In this scenario the fault cascades upward through the system, triggering more broad restarts and state-reinitializations until the top-level supervisor crashes and takes the entire system down with it.

An example might bee losing a connection to the database. It’s not an expected fault to fail while querying it, so you let it crash. That kills the web request, but then the web server ends up crashing too because too many requests failed, then a task runner fails for similar reasons. The logger is still reporting all this because it’s a separate process tree, and the top-level app supervisor ends up restarting the entire thing. It shuts everything off, tries to restart the database connection, and if that works everything will continue, but if not, the system crashes completely.

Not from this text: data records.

According to DFT-r2SCAN, Tm3Lu3AuBi2 in P-62m has a B0 of 67 GPa.

At the DFT-r2SCAN level, GdBiNb₂O₈ in C2, No. 5 shows a B0 of 138 GPa.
Compound  Symmetry  System  Method  Remark  Result
scandium aluminum nitride Sc6AlN7  R-3  O-on-N substitution (O_N) (next to 6 Sc), 1 in every 14 substituted  HSE06  -  calculated largest gap near E_F 1.299 eV; calculated E_gap (HOMO-LUMO) 0.000 eV
ordered Ga0.625Al0.375N  Pm  -  PBEsol  -  calculated largest gap near E_F 2.509 eV; calculated E_gap (HOMO-LUMO) 2.509 eV
ordered CdS0.125Se0.375Te0.5  P3m1  P-on-Se substitution (P_Se) (site 2 of 3), 1 in every 9 substituted  PBEsol  -  energy of substitution 1.76 eV
Pd2Zn5 intermetallic  P4/mbm  (100) face, 13.1 Å thick  r2SCAN  -  mean nearest-neighbor separation 2.562 angstrom; film thickness (nucleus to nucleus) 12.32 angstrom; closest atom–atom distance 2.486 angstrom
Hf3Zr2CN4  C2/m  W substituting for Zr, 1 in 6  PET-OMat-S (machine-learned potential)  -  energy of substitution 2.75 eV
barium scandium oxide Ba2Sc2O5  Ima2  neutral vacant Sc site (Va_Sc) (4-fold site), 36 atoms per supercell  r2SCAN+D3(BJ)  -  total spin moment per cell 3 Bohr magnetons; highest spin magnetic moment among all atomic sites 0.782 Bohr magnetons
Rb2KAt3  P-3m1  neutral vacant Rb site (Va_Rb), 24-atom host supercell, chemical potentials taken from the elemental phases  r2SCAN+D3(BJ)  doubtful: it includes the strain energy of another functional's geometry  defect formation enthalpy ΔH_f 4.55 eV
Mg4Pd6SnPb intermetallic  C2/m  -  PBEsol  -  heat of formation -0.63 eV/atom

First-principles data

When Am9O16 (space group P-1) is calculated with r2SCAN meta-GGA, the D(E_F) with spin-orbit interaction is 0.57 per eV per atom. We ran r2SCAN meta-GGA on Ga3IrHf4 (space group Pmm2) and found that its D(E_F) with spin-orbit interaction is 0.48 per eV per atom. We ran r2SCAN meta-GGA on TaCaB4 (space group P6/mmm) and found that its D(E_F) with spin-orbit interaction is 0.30 per eV per atom and its cohesive energy per atom with spin-orbit coupling (SOC) is 6.32 eV/atom. We ran r2SCAN meta-GGA on SnZn2Au9Ca2 (space group C222) and found that its D(E_F) with spin-orbit interaction is 0.39 per eV per atom. When AlAu2Ti3 (space group P4/mmm) is calculated with r2SCAN meta-GGA, the D(E_F) with spin-orbit interaction is 0.56 per eV per atom. When Au8Ag4Ba (space group I4/mmm) is calculated with r2SCAN meta-GGA, the D(E_F) with spin-orbit interaction is 0.21 per eV per atom. When CuPdSrSb2 (space group I-4m2) is calculated with r2SCAN meta-GGA, the D(E_F) with spin-orbit interaction is 0.25 per eV per atom. We ran r2SCAN meta-GGA on YMg4Au2 (space group P42/mnm) and found that its D(E_F) with spin-orbit interaction is 0.58 per eV per atom. We ran r2SCAN meta-GGA on IrCoHf (space group Imma) and found that its D(E_F) with spin-orbit interaction is 0.48 per eV per atom and its cohesive energy per atom with spin-orbit coupling (SOC) is 6.31 eV/atom. When HfY4As5 (space group I4/m) is calculated with r2SCAN meta-GGA, the D(E_F) with spin-orbit interaction is 0.20 per eV per atom. We ran r2SCAN meta-GGA on Ba5Pt2Au (space group Cmcm) and found that its D(E_F) with spin-orbit interaction is 0.41 per eV per atom. We ran r2SCAN meta-GGA on Sn2Pd5Rh (space group Pbam) and found that its D(E_F) with spin-orbit interaction is 0.69 per eV per atom.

Calculations on a Ho-site vacancy (VHo) in Ho2Si4CN6 (space group P21/c) (site 4e at 0.17 0.07 0.91) with r2SCAN with HSE06 band edges yield a number of unpaired spins in the -2 charge state (4f electrons not counted) of 1 and a number of unpaired spins in the -3 charge state (4f electrons not counted) of 0.00.

With r2SCAN with HSE06 band edges, we obtain for Tb on Bi's site in KBi2CuS4 (space group Cmc21) (site 4a at 0 0.35 0.21) a number of unpaired spins in the +1 charge state (4f electrons not counted) of 1 and a number of unpaired spins in the 0 charge state (4f electrons not counted) of 0.00.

DFT results

MoO(SO4) (space group P21/m), temperature: 100 / HSE06 / share of the heat-carrying phonons' scattering that is by four-phonon collisions at 100 K by the Boltzmann equation in HSE06 33.6 % / free path beyond which half of the heat is carried at 100 K by the Boltzmann equation in HSE06 98.5 nm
{"formula": "Cs2YAsSe", "sg": "P-6m2", "case": "[11-20] axis strained uniaxially by +0.8%", "xc": "DFT (PBEsol)", "mean lateral strain ε_lat [%]": -0.413}
{"formula": "FeSbS2Te2", "sg": "P-6m2", "xc": "SCAN", "mean density of states in a window of roughly ±0.2 eV centred on EF [states/eV per atom]": 0.571, "spin polarization near EF [%]": 8.98, "largest local magnetic moment (spin contribution) [Bohr magnetons]": 2.197}
{"formula": "calcium aluminum titanium oxide CaAl2TiO6", "sg": "R32", "xc": "rigid-ion Morse (force field)", "cell volume per atom [Å³/atom]": 10}
{"formula": "Cu2O", "sg": "Pn-3m", "observed": "band gap 2.2 eV (cuprite)", "xc": "revPBE", "calculated Eg [eV]": 0.4}
{"formula": "cesium niobium aluminum carbide Cs3NbAl2C3", "sg": "P-62m", "xc": "SevenNet-l3i5 (machine-learned potential)", "cell volume per atom [Å³/atom]": 23}
{"formula": "In2GaAlSb4", "sg": "P-4m2", "case": "+3% uniaxial strain along [001], other dimensions held", "xc": "DFT (r2SCAN)", "average nearest-neighbor distance [angstrom]": 2.749, "minimum first-shell distance around Ga [angstrom]": 2.715, "first-shell Ga bond distance (max.) [angstrom]": 2.715}
{"formula": "K2CoMnF7", "sg": "Imma", "xc": "PBE+U", "calculated k-mesh bandgap (can be wider than the actual bandgap, values under 0.1 eV given as 0) [eV]": 0.28}
{"formula": "WSSe", "case": "isolated sheet", "xc": "DFT (LDA)", "calculated lowest direct band-gap energy E_dir [eV]": 1.881}
{"formula": "titanium nickel silicide TiNiSi2", "sg": "P4/mmm", "xc": "MACE-MPA-0 (machine-learned potential)", "wavenumber of the lowest-lying optical phonon at the Brillouin zone centre (negative if imaginary) [cm^-1]": 156.3}
{"formula": "hafnium titanium nitride Hf2Ti2N3", "sg": "R3m", "case": "with the lattice vectors of Hf2Zr2N3", "xc": "DFT (PBEsol)", "average nearest-neighbor distance [angstrom]": 2.208, "mean distance between the Ti site and its first-shell neighbors [angstrom]": 2.196}
{"formula": "GaSBr", "case": "isolated sheet, with the lattice vectors of CrSBr", "xc": "hybrid DFT (HSE06)", "ionization potential [eV]": 6.4}
{"formula": "bismuth arsenide Bi3As5", "sg": "R3m", "xc": "DFT (PBEsol)", "wavenumber of the lowest-lying optical phonon at the Brillouin zone centre (negative if imaginary) [cm^-1]": 37.01}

Calculated properties

compound; symmetry; case; theory; average bond length from Na to its 6 closest atoms [Å]; average bond length from Ag to its 6 closest atoms [Å]
Zr₂Cu₂AgNaS₆; C2/m; SL with (m, n) = (2, 2); r²SCAN; 2.949; 2.916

Expected faults are not part of “let it crash.” E.g. if a user supplies a bad file path or network resource. The distinction is subjective and based around the expectations of the given app. Failure to read some asset included in the distribution is both unlikely and unrecoverable, so “let it crash” allows the code to be simpler in the happy path without giving up fault handling or burying errors deeper into the app or data.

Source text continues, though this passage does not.